Let them talk of their oriental summer climes of everlasting
conservatories; give me the privilege of making my own summer with my
own coals.

http://gnufied.org

On Sun, Jul 13, 2008 at 8:39 PM, hemant [email protected] wrote:

Hi,
I am trying to make a brief overview of changes that I have currently
checked into testcase
branch of github.

Ignore this part, all these changes are available in master and svn
repository as well.

Thanks.

hemant wrote:

Ignore this part, all these changes are available in master and svn
repository as well.

What can BackgrounDRb do that Spawn can’t do?

One is out-of-process and the other in-process.

Would a server like Mongrel hang up on a Spawn?

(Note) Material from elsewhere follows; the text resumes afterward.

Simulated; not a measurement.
{"formula": "TbAl3", "space_group": "R-3m", "property": "relaxed structure and formation energy", "method": {"name": "r²SCAN", "program": "our DFT code", "known_error": "On compounds of trivalent lanthanides with 4f in the core in our tests, it missed measured volumes by 1.5% and five formation enthalpies by 0.1 eV per atom on average. Its competing phases and elements may have used one too. Put on one zero, their energies agreed within 0.13 meV per atom in nine of ten, but about one magnetic run in fifty ended in another state."}, "notes": ["A learned potential took the relaxation's first steps, and DFT finished it. No distortion of lower symmetry was looked for, except any that an order of spins or orbitals brings, so the crystal may be unstable against one.", "The hull is built from a list of measured and predicted phases of these elements, in the same method. Most of those were relaxed by a learned potential and then loosely by DFT, which in a few left the potential's cell as it was.", "The states at the Fermi level are averaged over about 0.1 eV.", "A label such as Tb1 counts that element's sites, in the structure's order.", "The formation energy is relative to hcp Tb (taken without spin, though weak 5d moments would lower it by about 20 meV per atom) and fcc Al.", "The relaxed crystal is itself among the listed phases, one from the Materials Project.", "Tb is calculated as trivalent, with its 4f electrons held in the core, so their moment and levels are left out. Its PAW file is pslibrary's, regenerated with an added f projector that was set by agreement with VASP.", "Holding 4f in the core leaves false steps in formation energy from one lanthanide to the next. The energy above the hull mostly cancels these steps. A frozen 4f shell overstates the lanthanides' contraction. In our r²SCAN tests against measured cells, insulators' volumes were typically 2% too large with Pr or Nd and 1 to 2% too small with Dy to Tm, against 0.5% too large with Y, La or Lu."], "caution": "Some of these results are doubtful; see the notes after them.", "structure": {"cell": {"a": 6.101, "c": 35.823}, "sites": [["Tb", "3a", 0, 0, 0], ["Tb", "6c", 0, 0, 0.1307], ["Tb", "6c", 0, 0, 0.4001], ["Al", "9e", 0.5, 0, 0], ["Al", "18h", 0.1481, 0.8519, 0.7328], ["Al", "18h", 0.1632, 0.8368, 0.1997]], "relaxed_in": "r²SCAN", "before_relaxation": {"source": "a calculated one from the Materials Project", "space_group": "R-3m", "cell": {"a": 6.097, "c": 35.81}, "sites": [["Tb", "3a", 0, 0, 0], ["Tb", "6c", 0, 0, 0.1307], ["Tb", "6c", 0, 0, 0.4001], ["Al", "9e", 0.5, 0, 0], ["Al", "18h", 0.1481, 0.8519, 0.7328], ["Al", "18h", 0.1635, 0.8365, 0.1997]]}}, "values": {"formation_energy_eV_per_atom": -0.47, "energy_above_hull_meV_per_atom": 15, "band_gap_eV": 0.0, "states_at_fermi_level_per_eV_per_atom": 0.27, "unenhanced_sommerfeld_coefficient_mJ_per_K2_per_mol_of_atoms": 0.63, "density_g_per_cm3": 5.17, "volume_Å3_per_atom": 19.25, "magnetic_order_without_4f_moments": "none", "dimensions_of_bonding": 3, "is_polar": false, "nearest_neighbours_Å": {"Al–Al": 2.71, "Tb–Al": 2.97}, "neighbours": {"Tb1": "12 Al (6 at 3.05 and 6 at 3.07 Å) [cuboctahedron]", "Tb2": "12 Al (3 at 3.01, 3 at 3.03 and 6 at 3.05 Å) [cuboctahedron]", "Tb3": "12 Al (3 at 2.97, 3 at 2.99 and 6 at 3.06 Å) [anticuboctahedron]", "Al1": "8 Al (4 at 2.90 and 4 at 3.05 Å) and 4 Tb (2 at 2.97 and 2 at 3.05 Å) [cuboctahedron]", "Al2": "6 Al (2 at 2.71, 2 at 2.90 and 2 at 2.93 Å) and 4 Tb (1 at 3.03, 2 at 3.06 and 1 at 3.07 Å)", "Al3": "8 Al at 2.93 to 3.11 Å and 4 Tb (1 at 2.99, 1 at 3.01 and 2 at 3.05 Å) [cuboctahedron]"}, "lowest_mixture_of_other_formulas": [{"formula": "TbAl4", "space_group": "Imma", "share_of_atoms": 0.625, "formation_energy_eV_per_atom": -0.375, "structure_is_from": "the Materials Project"}, {"formula": "TbAl2", "space_group": "Fd-3m", "share_of_atoms": 0.375, "formation_energy_eV_per_atom": -0.593, "structure_is_from": "the Materials Project"}], "energy_above_that_mixture_meV_per_atom": -13}, "measured": ["Measured on TbAl3 (hexagonal): density 5.124 g/cm³ (X-ray density)."], "notes_on_the_results": {"notes": ["The crystal lies 15 meV per atom above another structure of this formula, one from the Materials Project in space group P6_3/mmc. That structure has a formation energy of −0.485 eV per atom and 19.6 Å³ per atom, and is listed with 8 atoms in its primitive cell. On its own mesh of k-points, that structure's gap is zero in r²SCAN.", "No moments survive from a start with parallel spins.", "Its electrons could fill whole bands, but these overlap the next by at least 1.33 eV."]}, "run_times": {"relaxation_and_ground_state": ["The learned potential PET-OMat, first guess at the structure, which DFT may not use (20 atoms): 8 s on 4 vCPUs (Intel Xeon).", "Our DFT code, r²SCAN single point, 2 runs (20 atoms): 10 s (100 k-points, light settings) and 17 s (32 k-points, spin-polarised) on 4 vCPUs (AMD EPYC).", "Our DFT code, r²SCAN single point, 2 runs (20 atoms): 7 s (100 k-points, spin-polarised, light settings) and 10 s (256 k-points) on 16 vCPUs (AMD EPYC).", "Our DFT code, r²SCAN relaxation (20 atoms, 108 k-points, 4 steps): 14 s on 16 vCPUs (AMD EPYC).", "Our DFT code, r²SCAN single point with band energies (20 atoms, 196 k-points, bands at 80 k-points): 16 s on 16 vCPUs (AMD EPYC).", "Together these used 15 vCPU-minutes."]}}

On Sun, Jul 13, 2008 at 8:46 PM, Phlip [email protected] wrote:

Would a server like Mongrel hang up on a Spawn?
I do not think it will hang up on moderate load, but can create
problems when you are offloading lots of tasks to a thread running
inside mongrel. Also, there is no way to check, what happened to the
task.

Thats from a very brief glance at Spawn.